Take tuition. When hikes were proposed for the 2016–17 and 2017–18 academic years, there was essentially no meaningful pushback from within UT Student Goverment. The Regents passed the measure, and now the rates are higher than they’ve ever been. When accounting for universities around the globe, costs are astronomically high. So what does real opposition look like?
In Quebec a few years ago, the government proposed a five-year increase that would balloon annual college tuition from $2,168 CAD all the way up to $3,793. Taking a different path than we did, Quebec students formed a coalition called CLASSE and, along with other student union federations, protested the measure by going on strike. More than 300,000 students stopped going to class and took to the streets to put a halt to the proposal. It worked: A new government was elected and the fee climb was scrapped.

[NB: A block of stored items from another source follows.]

DFT results

DFT (r2SCAN) predicts that intermetallic HfNbReRu (F4̄3m, no. 216) has a formation energy of -0.5 eV per atom.
DFT (r2SCAN) predicts that CsTaS₃ (cesium tantalum sulfide) (P6₃mc, no. 186) has a formation energy of -1.4 eV per atom.
r2SCAN+rVV10 gives Mo₃Te₂S₄ (Cmcm, no. 63) a formation energy of -0.8 eV per atom.
DFT (r2SCAN) gives NaPdH₂ (sodium palladium hydride) (P4/mmm, no. 123) a formation energy of -0.3 eV per atom.
DFT (r2SCAN) predicts that Ra2GaPN4 (I-4) has a formation energy of -0.8 eV per atom.
hybrid DFT (HSE06) predicts that Ca₂CdSb₂ (calcium cadmium antimonide) (Cmc2₁, no. 36) has a formation energy of -0.9 eV per atom.
DFT (r2SCAN) predicts that intermetallic Ni₇Zn₉ (P4/mmm, no. 123) has a formation energy of -0.2 eV per atom.
DFT (r2SCAN) predicts that Ge₂AsSeCl₃ (Pm, no. 6) has a formation energy of -0.7 eV per atom.
DFT (r2SCAN) gives Zr₂CoP (zirconium cobalt phosphide) (Pmmn, no. 59) a formation energy of -1.0 eV per atom.
DFT (r2SCAN) gives LiGeSb (F-43m) a formation energy of -0.1 eV per atom.
DFT (r2SCAN) gives ScPO₄ (scandium orthophosphate) (Cmcm, no. 63) a formation energy of -3.1 eV per atom.
DFT (r2SCAN) predicts that Ti6H (P-31m) has a formation energy of -0.1 eV per atom.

You could also look at South Africa, where student protests forced the government to freeze tuition in 2015. But it shouldn’t take that many examples to understand an organized, massive union of students pushing for their interests can be a political juggernaut in the city and state — certainly a stronger one than a representative body considered so unimportant about 3/4 of all undergraduate students don’t even vote.
Two things need to happen: UT Student Government must be dissolved and a union must be formed. There can't be multiple voices that claim to speak for the students duking it out. All duties of SG, limited as they might be, can be taken over by the new union. The union can demand direct representation in all matters SG officials now attend as well as those they don’t. Votes on propositions will be taken among all students, not just the few in the Assembly, and will have teeth through the sheer number of students involved in the process.
Imagine the possibilities. From tuition to building renovation, all manner of student issues will at last get the attention they deserve. And if we prove the concept well enough that other schools replicate the model, it’s hard to come up with a change that a wave of student unions across the country wouldn’t be able to accomplish.
At a time when US student debt exceeds a trillion dollars, we desperately need an organization that really fights for our rights, not just one that claims to. A union will get things done that no other student group can possibly hope to achieve.
Sklar is an economics senior from Takoma Park, Maryland.